- What is required: Everything from the line containing "sodium metaborate &" through the line containing "r2SCAN & 14.1 & - \\" in the listing below should be copied exactly, and nothing more.

- Records supplied:
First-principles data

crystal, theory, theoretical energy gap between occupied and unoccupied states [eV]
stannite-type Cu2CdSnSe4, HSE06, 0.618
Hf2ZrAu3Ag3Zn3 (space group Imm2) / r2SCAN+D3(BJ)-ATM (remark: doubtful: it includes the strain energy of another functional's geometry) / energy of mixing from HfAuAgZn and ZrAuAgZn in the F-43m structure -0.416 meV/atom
* * *
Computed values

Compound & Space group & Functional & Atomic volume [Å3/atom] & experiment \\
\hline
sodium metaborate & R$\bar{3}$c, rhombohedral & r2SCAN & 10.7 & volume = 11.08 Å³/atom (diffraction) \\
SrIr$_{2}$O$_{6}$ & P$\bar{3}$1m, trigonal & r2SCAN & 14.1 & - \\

- Expected answer:
sodium metaborate & R$\bar{3}$c, rhombohedral & r2SCAN & 10.7 & volume = 11.08 Å³/atom (diffraction) \\
SrIr$_{2}$O$_{6}$ & P$\bar{3}$1m, trigonal & r2SCAN & 14.1 & - \\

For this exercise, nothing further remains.